Hooligan - welcome back.
Title: why moore should lose his oscar...
Post by: Sixpence on May 03, 2003, 06:54:44 AM
First of all, these award shows are not even worth mentioning. I don't spend my time watching snobs loath themselves, it's pathetic.


Second, I see this thread now for what it is about......guns. I'm a Dem and I support keeping our guns. I do not support anyone owning "X" amount of guns, i.e., someone owning a huge cache of assault rifles. If you own a pistol, a shotgun, and a rifle(or a couple of the forementioned), that should be enough, IMO. I know gun collector's find that unfair, but you can't have everyone sitting on huge caches of weapons and saying"I'm just collecting them"

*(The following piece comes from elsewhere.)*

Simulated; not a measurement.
{"formula": "UOs3B2", "space_group": "P6/mmm", "property": "orbital make-up of the electronic states", "method": {"name": "r²SCAN, with Löwdin's projections of the states", "program": "our DFT code", "known_error": "In our tests on 61 crystals, our DFT code and VASP agreed within 0.05 eV on a centre and 1 point on a share nine times in ten, but another choice of orbitals often changes a share by 10 to 60% of itself, and typically moves a centre by 0.1 eV, or by 0.3 for an early metal's d and 0.7 for a metal's p."}, "notes": ["Our DFT code projects the states on free atoms' orbitals, made orthogonal by Löwdin's method, and our own script averages over energy, so counts and shares are approximate.", "A shell's centre is the mean energy of the middle 80% of its filled states, over all its element's atoms, and its marks are the means around their 10% and 90% points. Its count includes its share of the bonds, so a formally empty shell has one too.", "Energies are from the Fermi level, and states are counted down to −12 eV, or −17 for U 6d and B 2p. A shell may have gaps between its marks, so its centre is a mean and needn't be a level. Weight in a distant band can pull a mark far out, and the centre too.", "In reality the 5f states of U are much changed by spin–orbit coupling and by correlation, which are left out, so their figures are only a rough guide.", "Densities of states are of both spins, and are converged to about 5%, except beside narrow peaks and in dips. Those at the Fermi level are averaged over about 0.1 eV, so beside a steep edge they take in its tail.", "The rest of the states lies in shells that aren't named, such as most elements' outer s, or in no orbital, as between the atoms. Most metals' empty p shells aren't projected on, so their neighbours' counts and shares take in part of that weight.", "The d shell of U is wide enough to take in part of the neighbours' states, so its weight in the filled states and at the Fermi level can be too high.", "These states are calculated without spin–orbit coupling, which would split Os 5d.", "The remaining notes are on the crystal's structure and ground state.", "A partly filled 5f shell has several states in r²SCAN, and a calculation can end in one that is up to 0.1 eV per atom above the lowest, with another gap and another ranking of the magnetic orders. In our tests, r²SCAN's volumes for metals with moments on uranium ran from 4% too small to 7% too large.", "DFT can miss strong correlation in the 5f bands of uranium, so the real states at the Fermi level may be quite different.", "r²SCAN can give a metal moments that are too large, or that the real one lacks, and can choose the wrong order."], "caution": "The crystal's structure or ground state is in some doubt; see the notes after the results.", "values": {"filled_shells": {"U 6d": {"electrons_per_atom": 2.9, "centre_eV": -3.0, "lower_mark_eV": -7.2, "upper_mark_eV": -0.7}, "U 5f": {"electrons_per_atom": 2.8, "centre_eV": -1.2, "lower_mark_eV": -3.1, "upper_mark_eV": -0.3}, "Os 5d": {"electrons_per_atom": 6.8, "centre_eV": -3.29, "lower_mark_eV": -6.9, "upper_mark_eV": -0.8}, "B 2p": {"electrons_per_atom": 2.5, "centre_eV": -4.68, "lower_mark_eV": -7.5, "upper_mark_eV": -1.6}}, "states_at_the_fermi_level_per_eV_per_atom": 0.4, "mean_states_per_eV_per_atom_in_ranges_from_the_fermi_level": {"−1.5 to 0 eV": 0.92, "−0.3 to 0 eV": 0.52, "0 to 0.3 eV": 0.37, "0 to 1.5 eV": 1.01}, "shares_at_the_fermi_level_percent": {"Os 5d": 52, "U 5f": 34, "U 6d": 6, "B 2p": 3, "the rest": 6}, "states_at_the_fermi_level_per_eV_per_atom_of_its_element": {"U 6d": 0.14, "U 5f": 0.81, "Os 5d": 0.41, "B 2p": 0.036}}, "structure": {"cell": {"a": 5.529, "c": 2.984}, "sites": [["U", "1a", 0, 0, 0], ["Os", "3g", 0.5, 0, 0.5], ["B", "2c", "1/3", "2/3", 0]], "relaxed_in": "r²SCAN", "starting_structure": "a measured one from the Crystallography Open Database"}, "ground_state": {"method": "r²SCAN", "program": "our DFT code", "energy_above_hull_meV_per_atom": 0, "magnetic_order": "antiferromagnetic"}, "notes_on_the_results": {"notes": ["Within 1.5 eV of the Fermi level the density of states, per eV and atom and averaged over about 0.1 eV, is highest (1.68) at the upper end of that range. Within 1.5 eV of the Fermi level it is lowest (0.35) at +0.15 eV.", "The remaining notes are on the crystal's structure and ground state.", "The ground state's moments on uranium are the spins alone, without the orbital moments that spin–orbit coupling brings. The real moments on uranium, and their order, may be quite different, and in many such metals they vanish."]}, "run_times": {"this_property": ["Our DFT code, r²SCAN single point with density of states (12 atoms, 336 k-points, 1,848-point k-mesh for the density of states, spin-polarised): 88 s on 16 vCPUs (AMD EPYC)."]}}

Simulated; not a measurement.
{"formula": "AgBSe2", "space_group": "C2/m", "property": "orbital make-up of the electronic states", "method": {"name": "r²SCAN+rVV10, with Löwdin's projections of the states", "program": "our DFT code", "known_error": "In our tests on 61 crystals, our DFT code and VASP agreed within 0.05 eV on a centre and 1 point on a share nine times in ten, but another choice of orbitals often changes a share by 10 to 60% of itself, and typically moves a centre by 0.1 eV, or by 0.3 for an early metal's d and 0.7 for a metal's p."}, "notes": ["Our DFT code projects the states on free atoms' orbitals, made orthogonal by Löwdin's method, and our own script averages over energy, so counts and shares are approximate.", "A shell's centre is the mean energy of the middle 80% of its filled states, over all its element's atoms, and its marks are the means around their 10% and 90% points. Its count includes its share of the bonds, so a formally empty shell has one too.", "Energies are from the valence-band top, and states are counted down to −12 eV, or −17 for B 2p and Se 4p. A shell may have gaps between its marks, so its centre is a mean and needn't be a level. Weight in a distant band can pull a mark far out, and the centre too.", "The shares of the highest filled and the lowest empty state are means over any states that are degenerate with them. Those within 0.3 eV can differ, since a flatter band nearby can outweigh that state.", "These states are calculated without spin–orbit coupling, which would split Se 4p.", "The remaining notes are on the crystal's structure and ground state.", "r²SCAN+rVV10 puts Cu's and Ag's filled d levels too high, so such a compound's gap is typically 0.6 to 1.1 eV too narrow, and can close."], "caution": "Some of these results are doubtful; see the notes after them.", "structure": {"cell": {"a": 11.867, "b": 8.044, "c": 4.133, "beta": 102.74}, "sites": [["Ag", "4e", 0.25, 0.25, 0], ["B", "4i", 0.0965, 0, 0.4394], ["Se", "4h", 0, 0.1937, 0.5], ["Se", "4i", 0.2532, 0, 0.3834]], "relaxed_in": "r²SCAN+rVV10", "starting_structure": "a calculated one from the Alexandria database"}, "values": {"filled_shells": {"Ag 4d": {"electrons_per_atom": 9.9, "centre_eV": -3.53, "lower_mark_eV": -4.7, "upper_mark_eV": -2.4}, "B 2p": {"electrons_per_atom": 2.2, "centre_eV": null, "lower_mark_eV": null, "upper_mark_eV": -2.3}, "Se 4p": {"electrons_per_atom": 4.4, "centre_eV": -3.45, "lower_mark_eV": -6.6, "upper_mark_eV": -1.1}}, "shares_within_0.3_eV_of_the_valence_band_top_percent": {"Se 4p": 62, "Ag 4d": 25, "B 2p": 1, "the rest": 12}, "shares_within_0.3_eV_of_the_conduction_band_bottom_percent": {"B 2p": 48, "Se 4p": 8, "Ag 4d": 2, "the rest": 43}, "shares_of_the_highest_filled_state_percent": {"Se 4p": 63, "Ag 4d": 27, "B 2p": 1, "the rest": 10}, "shares_of_the_lowest_empty_state_percent": {"B 2p": 44, "Se 4p": 3, "Ag 4d": 2, "the rest": 51}}, "ground_state": {"method": "r²SCAN+rVV10", "program": "our DFT code", "energy_above_hull_meV_per_atom": 124, "magnetic_order": "none"}, "notes_on_the_results": {"notes": ["Part of B 2p lies far down, among the s bands, which pull its lower mark down to −13.9 eV, and can pull its centre too, which comes out at −6.31 eV, so neither is given as a value.", "The rest of the states lies in shells that aren't named, such as most elements' outer s, or in no orbital, as between the atoms. At the conduction-band bottom it is so large that the named shells are a poor description. Most metals' empty p shells aren't projected on, so their neighbours' counts and shares take in part of that weight.", "The remaining notes are on the crystal's structure and ground state.", "The crystal's relaxation began in space group P1 with 8 atoms in the primitive cell, and ended within 0.03 Å of the higher symmetry of space group C2/m.", "Another structure of this formula, one built by analogy with a form of CuBSe₂, in space group I-42d, lies 78 meV per atom below the crystal."]}, "run_times": {"this_property": ["Our DFT code, r²SCAN+rVV10 single point with density of states (8 atoms, 96 k-points, 1,134-point k-mesh for the density of states): 61 s on 16 vCPUs (AMD EPYC)."]}}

What scares me more than guns is the government taking them away from the honest citizens and leaving them to the criminals.
Title: why moore should lose his oscar...
Post by: lazs2 on May 03, 2003, 09:49:16 AM
ah... but.... I hope his movie get's lot's of publicity from this.... much like "arming of America" got lot's of publicity.   Much like all the 'demon weed' drug films of the 40's fifties and sixties did.   They are all the same...

I want people to think "Oh... that lieing blowhard" whenever they see a moore film is coming out.